A personal reflection on how Arkham Horror weaves queer representation quietly and naturally into its world, without spectacle or tokenism. Sometimes being seen without a spotlight matters most.

REPRESENTATION IN BOARD GAMES

2/6/2026

Arkham Horror has always felt like a game that welcomes outsiders. You’re not the chosen one, not a shiny hero with a destiny. You’re a misfit, a scholar, a musician, a drifter, someone already living on the edge of society before the universe decides to unravel. Maybe that’s why, as a lesbian, I’ve always felt strangely at home in it.

Queer representation in Arkham Horror isn’t loud or performative. It doesn’t stop the game to announce itself. Instead, it exists quietly and matter-of-factly, woven into character backstories and artwork in a way that feels respectful. Normal. And honestly, that matters.

Too often, representation can feel like it’s ticking boxes rather than telling stories. In Arkham Horror, it never feels like that. The characters just exist as they are, without explanation or spectacle.

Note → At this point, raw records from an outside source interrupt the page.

SrNd3Os4Al12 (space group Imm2), neutral Nd vacancy, Nd-rich
functional: ML-r²SCAN
formation energy: 3.91 eV

AlFeO3 (space group R-3), neutral vacancy on the O sublattice, μ_O at the O-rich limit
functional: ML-r²SCAN
formation energy: 4.89 eV

LaAsSe (space group P-3m1), neutral vacancy on the As sublattice, μ_As at the As-rich limit
functional: ML-r²SCAN
formation energy: 0.76 eV

SrCu2Sb2 (space group P-6), neutral Cu vacancy, Cu-rich
functional: ML-r²SCAN
formation energy: -0.09 eV

NdAlGe2 (space group Cmcm), neutral Al vacancy, Al-rich
functional: ML-r²SCAN
formation energy: 0.51 eV

Sr4Ge3ZrO12 (space group P-1), neutral vacancy on the O sublattice, μ_O at the O-rich limit
functional: ML-r²SCAN
formation energy: 3.98 eV

Mn2(SbO4)Br (space group Pna21), neutral vacancy on the O sublattice, μ_O at the O-rich limit
functional: ML-r2SCAN+U
formation energy: 2.65 eV

ZrZn2Si (space group P4/mmm), neutral Si vacancy, Si-rich
functional: ML-r²SCAN
formation energy: 1.50 eV

MnNiAl4O8 (space group R3m), neutral vacancy on the O sublattice, μ_O at the O-rich limit
functional: ML-r²SCAN
formation energy: 5.79 eV

SmAgO2 (space group R-3m), neutral vacancy on the O sublattice, μ_O at the O-rich limit
functional: ML-r2SCAN+U
formation energy: 4.58 eV

K2AgVSe4 (space group Fddd), neutral Ag vacancy, Ag-rich
functional: ML-r2SCAN+rVV10
formation energy: 1.11 eV

CuGa2VN4 (space group Pm), neutral vacancy on the vanadium sublattice, μ_V at the V-rich limit
functional: ML-r²SCAN
formation energy: 6.62 eV

SrZr5Ti5NiO22 (space group Cc), neutral vacancy on the Ti sublattice, μ_Ti at the Ti-rich limit
functional: ML-r²SCAN
formation energy: 13.07 eV

W5Ge3 (space group I4/mcm), neutral W vacancy, W-rich
functional: ML-r²SCAN
formation energy: -0.29 eV

ordered NdTe0.5Se0.5 (space group R3m), neutral vacancy on the Nd sublattice, μ_Nd at the Nd-rich limit
functional: ML-r2SCAN+rVV10
formation energy: 2.07 eV

MgSb3 (space group Pm-3m), neutral vacancy on the Sb sublattice, μ_Sb at the Sb-rich limit
functional: ML-r²SCAN
formation energy: 0.05 eV

Ra2ZrTaO6 (space group R-3m), neutral vacancy on the Zr sublattice, μ_Zr at the Zr-rich limit
functional: ML-r²SCAN
formation energy: 1.92 eV

GeV3N4 (space group Pm-3m), neutral N vacancy, N-rich
functional: ML-r²SCAN
formation energy: 0.23 eV

SrLa3VO8 (space group Cmcm), neutral O vacancy, O-rich
functional: ML-r²SCAN
formation energy: 5.11 eV

ZrTiMn4 (space group P63mc), neutral Zr vacancy, Zr-rich
functional: ML-r²SCAN
formation energy: 3.87 eV

MgMnGeO4 (space group Pnma), neutral O vacancy, O-rich
functional: ML-r2SCAN+U
formation energy: 4.01 eV

Mg3AlC (space group Pm-3m), neutral vacancy on the C sublattice, μ_C at the C-rich limit
functional: ML-r²SCAN
formation energy: 0.53 eV

Ca2B2O5 (space group P-1), neutral vacancy on the O sublattice, μ_O at the O-rich limit
functional: ML-r²SCAN
formation energy: 6.09 eV

Ba3Ru2P4 (space group P-1), neutral vacancy on the Ru sublattice, μ_Ru at the Ru-rich limit
functional: ML-r²SCAN
formation energy: 1.57 eV

V2SiO4 (space group Pnma), neutral vacancy on the vanadium sublattice, μ_V at the V-rich limit
functional: ML-r2SCAN+U
formation energy: 1.32 eV

CrMn2CoN (space group P4/mmm), neutral vacancy on the N sublattice, μ_N at the N-rich limit
functional: ML-r²SCAN
formation energy: 1.69 eV

Mg2TiSn2Se8 (space group P212121), neutral vacancy on the Ti sublattice, μ_Ti at the Ti-rich limit
functional: ML-r2SCAN+rVV10
formation energy: 5.91 eV

FeCo3Pt (space group P21/m), neutral vacancy on the Co sublattice, μ_Co at the Co-rich limit
functional: ML-r²SCAN
formation energy: 1.43 eV

ZrMnF6 (space group P2/c), neutral F vacancy, F-rich
functional: ML-r2SCAN+rVV10
formation energy: 6.24 eV

ZnAlSiN3 (space group Cc), neutral Si vacancy, Si-rich
functional: ML-r²SCAN
formation energy: 10.62 eV

Ti2GeF3 (space group Pmmn), neutral vacancy on the Ti sublattice, μ_Ti at the Ti-rich limit
functional: ML-r²SCAN
formation energy: 1.83 eV

Sr2ZrO4 (space group P42/ncm), neutral O vacancy, O-rich
functional: ML-r²SCAN
formation energy: 6.61 eV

I feel seen without a spotlight pointed at me, and that quiet recognition stays with me far longer than any big statement ever could.

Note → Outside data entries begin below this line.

Surrogate-model predictions for possibly hypothetical materials (not calculations):

ML-r²SCAN gives intermetallic La₂Ag₃AuIn₄ (P4̄m2, No. 115) a 633 nm reflectance of 58.7 %.
ML-r2SCAN + SOC predicts that Y2PoSe2 (Immm) has a linear spin-splitting coefficient of the conduction band of 0.0000 eV Å.
ML-r2SCAN+rVV10 gives V₃TaSb₄O₂₀ (P2, No. 3) a magnetic moment of 0.000 μ_B/atom.
ML-r2SCAN+rVV10 gives AgSn₃Te₄ (silver tin telluride) (I4/mmm, No. 139) a SOC-corrected cohesive energy of 2.93 eV/atom.
ML-r2SCANh, of the electrons alone, at long wavelengths predicts that Ca₃GaN (calcium gallium nitride) (Pm3̄m, No. 221) has a RI of 3.11.
ML-r²SCAN predicts that Hf₄ZrN₄ (hafnium zirconium nitride) (I4/m, No. 87) has a B of 236 GPa.
ML-r²SCAN predicts that the (210) surface of Ru2Ga (Pnma) has an isotropic surface stress f (tensile positive) of 3.62 N/m.
ML-r2SCAN+rVV10 predicts that F4̄3m GaP(110) on a Fm3̄m ZrO₂(110) substrate has an interfacial dipole of 2.25 eV.
ML-r2SCAN+rVV10 predicts that intermetallic Ba₄RhInZn₂ (P6̄m2, No. 187) has a sound velocity vT (shear mode) of 0.966 km/s.
ML-r²SCAN predicts that TaRh₅P (tantalum rhodium phosphide) (P4/mmm, No. 123) has a K/μ of 2.19.
ML-DD-r2SCANH with spin-orbit coupling gives AgTl₃Te₂O₈ (Pbcn, No. 60) a DD-r²SCANH direct–fundamental gap difference Eg,dir − Eg of 0.025 eV.
ML-r²SCAN predicts that Ca₃AlSn₂Ge₂Pt₂Rh (P4mm, No. 99) has an interband ε2 at 0.75 eV of 29.5.
ML-r²SCAN predicts that amorphous Co₄₉B₃₈P₁₃ (remark: a learned potential made the glass) has a CN_avg of 10.4.
ML-LDA predicts that NbZrBeRbS₆ (F4̄3m, No. 216) has a volume of 22.4 Å^3/atom.
ML-r²SCAN gives Ba₂EuTaN₆ (barium europium tantalum nitride) (Fm3̄m, No. 225) a cohesive energy of the solid of 5.36 eV/atom.
ML-r²SCAN gives Ta2GeC (P63/mmc) an interband ε2 at 0.75 eV of 35.4.
ML-r²SCAN gives Hf2TaFe4Ru2Zn3 (I4/mmm) an energy of the lowest non-ferromagnetic order relative to the ferromagnetic state of -42 meV per magnetic atom.
ML-r²SCAN predicts that Zr6CoAs2 (P-62m) has a logarithmic volume derivative of the magnetic moment of 7.67.
ML-r²SCAN gives the (11-1) surface of LuAg(SO4)2 (P-1) (from the bulk band edges) a CBM depth below vacuum of 3.24 eV.
ML-r²SCAN gives intermetallic InGa₆Sn (Amm2, No. 38) an interband ε2 at 0.5 eV of 156.
ML-r²SCAN gives Mo₂ThGe₂C (P4/mmm, No. 123) a Fermi velocity vF (rms) of 4.27 ×10⁵ m/s.
ML-r2SCAN+U predicts that LiCoF₄ (lithium cobalt fluoride) (P2₁/c, No. 14) has a F_vib(200 K) of 45.3 meV per atom.
ML-r2SCAN + SOC predicts that Sr₂Mg₂As₃ (strontium magnesium arsenide) (C2/m, No. 12) has a k-linear spin-splitting coefficient of the valence band of 0.0000 eV Å.
ML-r²SCAN gives intermetallic NbIrLu₃ (Cmcm, No. 63) a 633 nm reflectance of 55.9 %.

Over the years, the game has introduced investigators who are canonically queer or strongly queer-coded. Characters like Daniela Reyes, whose backstory openly references her ex-girlfriend, aren’t treated as “the gay character.” She’s a mechanic, a survivor, stubborn as hell, and also queer. That balance is rare, especially in horror, where queerness has historically been punished or turned into subtext at best.

What I love most is that Arkham Horror never frames queerness as a weakness or a tragedy. These characters don’t exist to suffer because they’re queer; they suffer because eldritch gods are tearing reality apart, which feels… oddly equal-opportunity. In a genre so often rooted in fear of the “other,” Arkham Horror flips the script. The real horror isn’t identity, it’s cosmic indifference.

There’s also something deeply queer about the way the game invites interpretation. Even when characters aren’t explicitly labeled, the space is there. Relationships feel open-ended. Gender expression in the art isn’t rigid. The investigators don’t slot neatly into traditional roles, and that flexibility makes it easy for queer players to see ourselves reflected back, even in the absence of explicit confirmation.

And then there’s the found family aspect. Arkham Horror is brutal, punishing, and often unfair - but you survive together. A mismatched group of people pooling their skills, covering each other’s weaknesses, holding the line against something far bigger than themselves. If that’s not queer storytelling at its core, I don’t know what is.

Arkham Horror doesn’t market itself on representation, and maybe that’s why it works so well. The queerness is there if you’re paying attention, embedded in character, tone, and theme rather than plastered on the box. It trusts players to notice. To care. To connect.

In a world full of board games about conquest, domination, and winning at all costs, Arkham Horror lets queer characters exist in the mess: in fear, courage, tenderness, and defiance. And sometimes, sitting around a table at midnight, dice clutched in shaking hands, that feels like its own quiet kind of representation.